Content-Transfer-Encoding: 7bit
Errors-To: linux-f2fs-devel-bounces@lists.sourceforge.net

On 05/26, Theodore Tso wrote:
> On Tue, May 26, 2026 at 09:52:40PM +0000, Jaegeuk Kim wrote:
> > > It seems... surprising that the additional I/O operations are actually
> > > throttloing UFS device bandwidth by 2x (4GB/s vs 2GB/s).  Have you dug
> > > into why this is happening, and whether there is anything that can be
> > > optimized below the file system?
> > 
> > I can't tell the exact size tho, roughly it's between 1GB and
> > 4GB. And, per lots of test results with various tunings, it turned
> > out memory allocation speed was the culprit. If we use 4KB page, we
> > couldn't get the full bandwidth unless we set the biggest core
> > running the highest frequency.
> 
> OK, if we assume that the model file that you want to load is is 2GB
> then the number of 4k pages that you need is a bit over half a million
> (524288).  So if it take 1 second with large folios (2 GB/s as you
> stated above), and half-second without (4 GB/s), then you're basically
> saying that it was costing you half-second to allocate 524288
> singleton pages.  And the whole point of this exercise is to save that
> half second?
> 
> And I assume that these timing was using a performance cores, and part
> of the goal here is to be able to use an efficiency core instead.
> 
> Did I get that right?

Yes, right.

> 
> > > But the problem with using small folios is that if you want to
> > > actually *use* the memory, unless you want to segment out the memory
> > > so it can't be used for anything other than the AI models (e.g., by
> > > using somthing like hugetlbfs) it's just going to break up the memory
> > > into smaller folios.  So that's not actually going to *help* in actual
> > > real life use cases.  It might help for your artificial benchmarks /
> > > experiments, but in the real life case where Android applications are
> > > running and fragmenting all of the device memory, the large folios
> > > won't be available *anyway*.
> > 
> > Agreed it's hard to get this done perfectly tho, as the best effort on this
> > particular AI model case, I focused on two timings when loading the models:
> > 1) right after device boot, 2) dynamic loading when required.

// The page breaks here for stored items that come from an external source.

formula & space group & case & functional & remark & result \\
\hline
Y$_{4}$Sb$_{3}$Te$_{5}$RhSe & Imm2 & (011) facet & ML-RPBE & - & RPBE adsorption energy of H -0.05 eV \\
LuNb$_{6}$AlO$_{18}$ & Cc & point defect Y$_{Al}$ & ML-HSE06 & further charges may be stable & (+1/0) thermodynamic transition level above the valence band edge 0.98 eV \\
Hf$_{2}$RhIr & Cmcm & - & ML-r²SCAN & - & predicted energy band gap 0.00 eV \\
junction between In$_{0.5625}$Al$_{0.4375}$As$_{0.4375}$P$_{0.5625}$ and In$_{0.6875}$Ga$_{0.3125}$P, pseudomorphic on GaAs(001) & - & - & ML-HSE06+SOC & this method failed a lab check & CBO (In$_{0.6875}$Ga$_{0.3125}$P relative to In$_{0.5625}$Al$_{0.4375}$As$_{0.4375}$P$_{0.5625}$) -0.28 eV \\
GaNbSi$_{22}$O$_{48}$ & P1 & - & ML-r²SCAN & - & ε$_{∞}$ (r2SCAN) 2.30 \\
a-AlScYO$_{x}$ (Al:Sc:Y = 90:8:2) & - & - & ML-r²SCAN & a learned potential made the glass & predicted energy gap including band tails 4.18 eV \\
R3m BaTiO$_{3}$(11-20) on top of I-42d CuGaS$_{2}$(110) & - & - & ML-r2SCAN+rVV10 with HSE06 band edges & - & VBO (BaTiO$_{3}$ relative to CuGaS$_{2}$) -2.77 eV \\
ordered Hg$_{0.2}$Zn$_{0.8}$Te & R3m & - & ML-r2SCAN+rVV10 & without LO-TO splitting & highest phonon wavenumber at q = 0 (without LO–TO splitting) 203 cm^-1 \\
RbTlO$_{2}$ & I-42d & - & ML-r2SCAN+rVV10 & - & predicted energy band gap 1.02 eV \\
AgSbO$_{3}$ & Cm & (010) facet, from the bulk band edges & ML-HSE06 & - & VBM depth below vacuum 7.26 eV \\
CaMgZr$_{2}$O$_{6}$ & Cc & point defect Nb$_{Zr}$ & ML-r2SCAN with HSE06 band edges & further charges may be stable & (0/−1) thermodynamic transition level above the valence band edge 4.92 eV \\
Tm3Bi2RhO9 & Pnma & - & ML-r²SCAN & - & hole effective mass m$_{p}$* 3.4 mₑ \\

compound & symmetry & case & method & ω at 90% κph accumulation [cm⁻¹] \\
\hline
monoclinic HfSc2CaO6 & Cc & at 300 K & ML-r²SCAN & 181 \\
orthorhombic potassium magnesium phosphate & Pnma & at 300 K & ML-r2SCAN+U & 302 \\
cubic IrCu6O8Cl & Fm-3m & at 300 K & ML-r2SCAN+U & 202 \\
orthorhombic ordered Ti0.125Zr0.875O2 & Immm & at 300 K & ML-r²SCAN & 274 \\
Sc2TiO5 & C2/c & at 300 K & ML-r²SCAN & 270 \\
triclinic Cu2Tl2ZrTe3Se & P1 & at 300 K & ML-r²SCAN & 110 \\
NaZn4AuSc2O8 & R-3m & at 300 K & ML-r²SCAN & 236 \\
cubic NbP2S6 & P23 & at 300 K & ML-r2SCAN+rVV10 & 61 \\
rhombohedral Co2BaTe2O7 & R32 & at 300 K & ML-r²SCAN & 145 \\
monoclinic Ga2Sc2Ca4S5O5 & Pc & at 300 K & ML-r²SCAN & 260 \\
tetragonal Mn3S2F4 & P4_2/mnm & at 300 K & ML-r2SCAN+U & 162 \\
Ca8Ni3Pd9O32 & P-3m1 & at 300 K & ML-r2SCAN+U & 159 \\
orthorhombic ZnAlLuO4 & Pnma & at 300 K & ML-r²SCAN & 175 \\
cubic Rb2SeF6 & Fm-3m & at 300 K & ML-r2SCAN+rVV10 & 178 \\
orthorhombic ordered Cd0.2Mg0.8Se0.8S0.2 & Imm2 & at 300 K & ML-r²SCAN & 98 \\
orthorhombic RhScMgO4 & Imma & at 300 K & ML-r²SCAN & 200 \\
{"compound": "largely disordered HfSr on amorphous Al2O3 with 7 O/nm² between them", "method": "ML-DFT-r2SCAN", "remark": "a learned potential made the glass", "unrelaxed work of separation [J/m²]": 2.68}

Surrogate-model predictions for materials that may not exist (not first-principles results)

| compound | functional | remark | Young's modulus (Y) [GPa] |
|---|---|---|---|
| melt-quenched amorphous Si-Na-Ba-O (cation ratio Si:Na:Ba = 59:22:19) | ML-r²SCAN+rVV10 | a learned potential made the glass | 52.1 |
| melt-quenched amorphous Ta-Al-Zr-Si-O (cation ratio Ta:Al:Zr:Si = 48:35:13:4) | ML-r²SCAN+rVV10 | a learned potential made the glass | 108 |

Neural-network predictions (not first-principles results).

* CaLaAsS (space group No. 160): ML-r²SCAN+rVV10 valence band DOS mass 1.52 m_0
* FrLiLa<sub>2</sub>O<sub>4</sub> (space group No. 63): ML-r2SCAN valence band DOS mass 7.6 m_0
* MgLaFeVO<sub>6</sub> (space group No. 1): ML-r²SCAN+U valence band DOS mass 11.8 m_0
* Li<sub>4</sub>Ca<sub>3</sub>MgV<sub>4</sub>O<sub>16</sub> (space group No. 2): ML-r²SCAN+U valence band DOS mass 8.5 m_0
* Ac<sub>3</sub>SiCClO<sub>8</sub> (space group No. 99): ML-r2SCAN valence band DOS mass 5.7 m_0
* TlP<sub>3</sub>O<sub>8</sub> (space group No. 11): ML-r2SCAN valence band DOS mass 6.8 m_0
* As<sub>4</sub>H<sub>10</sub>Au (space group No. 2): ML-r²SCAN+rVV10 valence band DOS mass 2.01 m_0
* C<sub>14</sub>H<sub>12</sub>CaN<sub>4</sub>O<sub>5</sub>S<sub>2</sub> (space group No. 15): ML-r²SCAN+rVV10 valence band DOS mass 9.5 m_0
* Fr<sub>2</sub>LiMoBr<sub>6</sub> (space group No. 225): ML-r²SCAN+U+rVV10 valence band DOS mass 4.2 m_0
* NaSn<sub>2</sub>I<sub>6</sub> (space group No. 2): ML-r²SCAN+U+rVV10 valence band DOS mass 2.89 m_0
* CH8N3O4PSe (space group C2/c): ML-r²SCAN+rVV10 valence band DOS mass 7.4 m_0
* Tl<sub>2</sub>Ac<sub>2</sub>NpSe<sub>6</sub> (space group No. 12): ML-r²SCAN+rVV10 valence band DOS mass 1.39 m_0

To secure high
> > order pages, for 1), I disabled the large folio consumed by EROFS, while for
> > 2), I tried to call compact_memory before loading the model. Both of cases,
> > I could observe we could get fair amount of large folios. Yes, not 100% tho.
> 
> If (1) is a common case in real life, the thing to do would be grab
> 2GB of large folios early in the startup sequence, and then letting
> erofs do its thing --- and then at the end of the startup, right before you
> load the model, you can release the 2GB worth of large folios.
> 
> (That being said, I'm guessing #1 is actually not that interesting,
> since as a percentage of the time that it takes for an Android device
> to startup, is adding an extra half-second *really* going to be
> noticeable by the user?)
> 
> But for case #2, that's the much more challenging case.  If you don't
> call compact_memory() you're going to burn half a second to allocate
> the 4k pages, since the large folios won't be available.  But if you
> *do* call compact_memory() in a production ROM, depending fragmented the
> memory is and how much memory have, calling compat_memory() could take
> **minutes**.  So what's the point?
> 
> The bottom line is if it's right after device boot, there are simple
> techniques that don't require hacking up the f2fs.  But in the
> demand-loaded case, calling compact_memory() is the last thing you'll
> want to do.  You're better either asking the mm to allocate the 4k
> pages, or do whatever compaction it can do to just free up 2GB worth
> of folios.  (Calling compact_memory() is overkill, and only makes
> sense in the context of benchmark / proof of concept demo.)
> 
> Either way, trying to get file systems to avoid using large folios in
> the hopes that this will speed up large AI model loading.... doesn't
> seem to make sense.
> 
> If the problem is fundamentally about making 2GB worth of large folios
> available in a way that takes significantly less time that just
> allocating the model using half-million 4k pages, that's the question
> that we should be asking Matthew and the mm folks.  Which is why it
> was too bad we didn't raise this issue at LSF/MM earlier this month.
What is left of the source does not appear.